* [SELECTED EXTRACT]
Wednesday, 3 October 2012

Vigil marks 20th aniversary of Carandiru`s massacre


Twenty years ago, a police action killed 111 prisoners in a detention house in São Paulo, Brazil. This episode, known as "Carandiru Massacre", aimed at ending a prisoner’s riot. The BBC News report entitled “Brazil jail massacre: Vigil marks Carandiru anniversary” states that hundreds of people in the Brazilian city of Sao Paulo held a ceremony to mark the 20th anniversary of the prison massacre.

The riot began with a row between two prisoners over a football match they had played in their recreation time. The disagreement quickly turned into turmoil and after that into a rebellion. Fearing that the riot would spread to the rest of the complex, the police Colonel Ubiratan Guimaraes commanded the raid and the site was surrounded by riot police. In the end, 111 prisoners were killed, and many of them died attacked by dogs in the barbershop where the wounded prisoners were being taken. The riot police were accused of using extreme brutality, but the police officers involved in the killings said they were only obeying orders. The Colonel Ubiratan Guimaraes was convicted in 2001 for using excessive force and, in 2006, he was acquitted on appeal, but he was found dead in his flat months after having his conviction overturned. In 2002, Carandiru was finally closed and the buildings demolished. Until now, no-one else has been convicted over the killings.

* [QUESTIONS]
(1) Use the article on the Carandiru massacre to answer these questions.
(a) What had the two prisoners played before their disagreement?
(b) In what year was Colonel Ubiratan Guimaraes convicted?
(c) What happened to the Carandiru buildings in 2002?
(2) In one or two sentences, explain why Colonel Ubiratan Guimaraes commanded the raid, according to the article on the Carandiru massacre.

* [DATASET EXCERPT]
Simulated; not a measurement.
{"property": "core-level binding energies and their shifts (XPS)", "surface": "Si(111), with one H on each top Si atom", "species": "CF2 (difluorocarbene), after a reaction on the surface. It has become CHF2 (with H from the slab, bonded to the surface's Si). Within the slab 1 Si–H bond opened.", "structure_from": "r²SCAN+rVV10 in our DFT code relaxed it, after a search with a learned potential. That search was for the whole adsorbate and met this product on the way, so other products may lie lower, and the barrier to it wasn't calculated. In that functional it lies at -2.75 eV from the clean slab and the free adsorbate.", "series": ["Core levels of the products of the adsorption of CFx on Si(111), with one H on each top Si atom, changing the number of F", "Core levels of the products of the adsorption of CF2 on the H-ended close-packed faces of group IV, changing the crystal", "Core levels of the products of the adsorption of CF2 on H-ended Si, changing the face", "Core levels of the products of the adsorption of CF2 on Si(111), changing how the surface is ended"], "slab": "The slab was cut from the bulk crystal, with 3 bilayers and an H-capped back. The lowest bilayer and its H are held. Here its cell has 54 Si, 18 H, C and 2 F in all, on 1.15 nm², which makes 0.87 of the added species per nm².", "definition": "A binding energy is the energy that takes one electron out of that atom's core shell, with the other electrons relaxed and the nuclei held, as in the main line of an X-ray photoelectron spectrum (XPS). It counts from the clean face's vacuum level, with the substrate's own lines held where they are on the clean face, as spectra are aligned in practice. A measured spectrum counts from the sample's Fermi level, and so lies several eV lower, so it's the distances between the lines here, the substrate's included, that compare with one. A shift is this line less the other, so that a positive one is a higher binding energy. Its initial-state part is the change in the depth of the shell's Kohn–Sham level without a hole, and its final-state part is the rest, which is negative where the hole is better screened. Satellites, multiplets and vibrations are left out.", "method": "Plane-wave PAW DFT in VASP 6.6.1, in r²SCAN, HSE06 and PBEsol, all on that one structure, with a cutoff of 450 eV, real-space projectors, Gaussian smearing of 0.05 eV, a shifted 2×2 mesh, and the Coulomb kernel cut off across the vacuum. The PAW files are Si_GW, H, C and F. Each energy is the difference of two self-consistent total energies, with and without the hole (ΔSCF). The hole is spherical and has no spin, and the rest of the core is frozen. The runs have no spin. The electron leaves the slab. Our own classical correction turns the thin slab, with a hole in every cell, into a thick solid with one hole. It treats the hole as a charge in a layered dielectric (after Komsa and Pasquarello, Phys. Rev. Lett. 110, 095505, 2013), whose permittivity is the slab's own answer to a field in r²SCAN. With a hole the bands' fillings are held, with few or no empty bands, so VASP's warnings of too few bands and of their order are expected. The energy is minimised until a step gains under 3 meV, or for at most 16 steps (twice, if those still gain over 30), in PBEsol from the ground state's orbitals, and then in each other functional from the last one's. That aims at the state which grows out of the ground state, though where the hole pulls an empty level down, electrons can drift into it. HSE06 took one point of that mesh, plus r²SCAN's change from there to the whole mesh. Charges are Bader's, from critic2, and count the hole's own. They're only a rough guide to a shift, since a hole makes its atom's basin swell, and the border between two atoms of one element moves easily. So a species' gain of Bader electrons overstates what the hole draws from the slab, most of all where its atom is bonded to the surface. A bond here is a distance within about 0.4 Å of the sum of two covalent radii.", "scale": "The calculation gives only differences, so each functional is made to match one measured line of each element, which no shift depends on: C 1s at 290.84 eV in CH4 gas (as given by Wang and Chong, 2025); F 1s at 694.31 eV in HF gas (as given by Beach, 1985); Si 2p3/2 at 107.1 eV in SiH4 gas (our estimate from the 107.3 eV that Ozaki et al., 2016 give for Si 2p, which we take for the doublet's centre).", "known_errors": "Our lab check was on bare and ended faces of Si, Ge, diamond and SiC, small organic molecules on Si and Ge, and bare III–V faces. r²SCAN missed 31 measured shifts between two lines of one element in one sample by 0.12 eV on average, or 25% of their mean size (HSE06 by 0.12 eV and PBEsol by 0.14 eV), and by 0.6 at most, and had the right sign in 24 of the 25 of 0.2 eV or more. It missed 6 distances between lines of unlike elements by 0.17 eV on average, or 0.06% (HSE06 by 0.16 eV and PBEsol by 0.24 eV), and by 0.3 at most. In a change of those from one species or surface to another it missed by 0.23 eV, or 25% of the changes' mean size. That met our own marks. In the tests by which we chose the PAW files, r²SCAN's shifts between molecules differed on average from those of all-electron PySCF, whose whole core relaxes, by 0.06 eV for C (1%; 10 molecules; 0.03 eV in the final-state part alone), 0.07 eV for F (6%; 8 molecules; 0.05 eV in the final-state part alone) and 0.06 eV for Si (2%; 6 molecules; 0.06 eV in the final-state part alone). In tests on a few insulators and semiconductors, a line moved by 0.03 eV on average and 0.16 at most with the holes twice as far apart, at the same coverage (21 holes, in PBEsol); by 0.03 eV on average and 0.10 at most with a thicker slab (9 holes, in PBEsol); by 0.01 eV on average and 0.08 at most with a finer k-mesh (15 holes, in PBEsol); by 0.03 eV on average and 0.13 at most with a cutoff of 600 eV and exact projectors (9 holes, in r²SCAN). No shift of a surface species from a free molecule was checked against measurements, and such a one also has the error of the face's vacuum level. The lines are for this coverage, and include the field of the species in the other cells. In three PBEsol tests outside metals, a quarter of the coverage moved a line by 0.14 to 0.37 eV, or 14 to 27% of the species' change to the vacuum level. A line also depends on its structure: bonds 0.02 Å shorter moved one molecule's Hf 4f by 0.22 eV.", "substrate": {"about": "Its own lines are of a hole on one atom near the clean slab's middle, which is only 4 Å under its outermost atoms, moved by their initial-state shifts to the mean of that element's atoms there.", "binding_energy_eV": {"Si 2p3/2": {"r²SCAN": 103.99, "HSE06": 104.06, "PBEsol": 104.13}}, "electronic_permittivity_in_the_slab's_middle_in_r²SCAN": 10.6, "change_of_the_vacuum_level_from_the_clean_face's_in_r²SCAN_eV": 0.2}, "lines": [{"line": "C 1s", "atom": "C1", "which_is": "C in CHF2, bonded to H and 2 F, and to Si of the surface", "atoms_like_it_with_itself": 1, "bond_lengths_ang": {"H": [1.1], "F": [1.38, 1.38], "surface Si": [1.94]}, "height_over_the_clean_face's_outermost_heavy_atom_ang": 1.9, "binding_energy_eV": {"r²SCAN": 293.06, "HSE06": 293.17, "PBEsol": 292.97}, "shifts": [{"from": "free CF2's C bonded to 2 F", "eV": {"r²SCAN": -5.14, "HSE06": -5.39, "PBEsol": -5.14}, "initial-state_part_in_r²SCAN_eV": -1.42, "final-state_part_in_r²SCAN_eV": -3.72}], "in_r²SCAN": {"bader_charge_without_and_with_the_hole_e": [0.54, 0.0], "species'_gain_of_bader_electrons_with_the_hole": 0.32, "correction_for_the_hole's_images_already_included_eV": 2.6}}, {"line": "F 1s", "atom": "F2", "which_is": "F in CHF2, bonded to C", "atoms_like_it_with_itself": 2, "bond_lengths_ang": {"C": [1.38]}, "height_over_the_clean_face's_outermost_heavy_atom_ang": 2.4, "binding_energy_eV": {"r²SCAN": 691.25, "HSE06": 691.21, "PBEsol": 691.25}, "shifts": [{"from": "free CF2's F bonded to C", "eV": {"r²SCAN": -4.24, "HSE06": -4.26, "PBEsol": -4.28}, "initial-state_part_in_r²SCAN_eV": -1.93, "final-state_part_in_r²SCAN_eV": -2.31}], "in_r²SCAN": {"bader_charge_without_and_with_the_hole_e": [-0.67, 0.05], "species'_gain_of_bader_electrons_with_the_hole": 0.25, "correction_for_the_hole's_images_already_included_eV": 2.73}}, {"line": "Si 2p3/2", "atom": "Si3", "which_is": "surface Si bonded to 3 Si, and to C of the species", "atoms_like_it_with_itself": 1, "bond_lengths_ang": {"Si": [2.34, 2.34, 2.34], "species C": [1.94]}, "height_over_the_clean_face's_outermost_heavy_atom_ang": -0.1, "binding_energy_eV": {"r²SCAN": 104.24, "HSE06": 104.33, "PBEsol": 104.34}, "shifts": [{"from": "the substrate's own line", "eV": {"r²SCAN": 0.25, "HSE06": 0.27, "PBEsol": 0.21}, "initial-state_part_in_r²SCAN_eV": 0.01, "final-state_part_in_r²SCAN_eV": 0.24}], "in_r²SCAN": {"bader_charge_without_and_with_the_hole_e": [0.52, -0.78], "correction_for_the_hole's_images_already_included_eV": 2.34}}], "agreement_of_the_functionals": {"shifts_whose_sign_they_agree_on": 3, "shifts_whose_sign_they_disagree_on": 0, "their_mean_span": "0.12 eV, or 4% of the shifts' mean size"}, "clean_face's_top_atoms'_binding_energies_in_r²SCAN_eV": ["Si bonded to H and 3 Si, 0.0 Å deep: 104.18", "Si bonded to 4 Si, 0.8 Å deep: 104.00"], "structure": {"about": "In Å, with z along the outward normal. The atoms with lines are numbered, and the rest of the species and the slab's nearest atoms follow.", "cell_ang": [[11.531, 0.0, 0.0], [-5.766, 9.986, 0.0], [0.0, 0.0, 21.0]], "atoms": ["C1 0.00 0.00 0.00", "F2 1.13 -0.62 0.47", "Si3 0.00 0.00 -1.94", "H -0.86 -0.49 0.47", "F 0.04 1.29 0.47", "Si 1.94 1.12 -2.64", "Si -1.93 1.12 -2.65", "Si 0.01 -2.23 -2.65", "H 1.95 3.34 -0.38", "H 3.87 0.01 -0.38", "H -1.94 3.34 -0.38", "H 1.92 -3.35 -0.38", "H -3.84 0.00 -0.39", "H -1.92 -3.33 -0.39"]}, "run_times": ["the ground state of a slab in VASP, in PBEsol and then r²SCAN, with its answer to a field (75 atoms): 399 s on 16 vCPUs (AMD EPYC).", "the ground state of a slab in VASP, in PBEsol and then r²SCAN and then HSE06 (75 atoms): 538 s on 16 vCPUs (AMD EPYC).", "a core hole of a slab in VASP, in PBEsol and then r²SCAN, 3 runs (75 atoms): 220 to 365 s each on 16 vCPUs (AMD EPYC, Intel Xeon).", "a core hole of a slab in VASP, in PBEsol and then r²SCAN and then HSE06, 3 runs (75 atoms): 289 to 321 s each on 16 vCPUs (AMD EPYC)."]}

* [ANSWERS BY ITEM NUMBER]
(1)
(a) A football match
(b) 2001
(c) They were demolished.

(2) The raid was commanded out of fear that the riot would spread to the rest of the complex.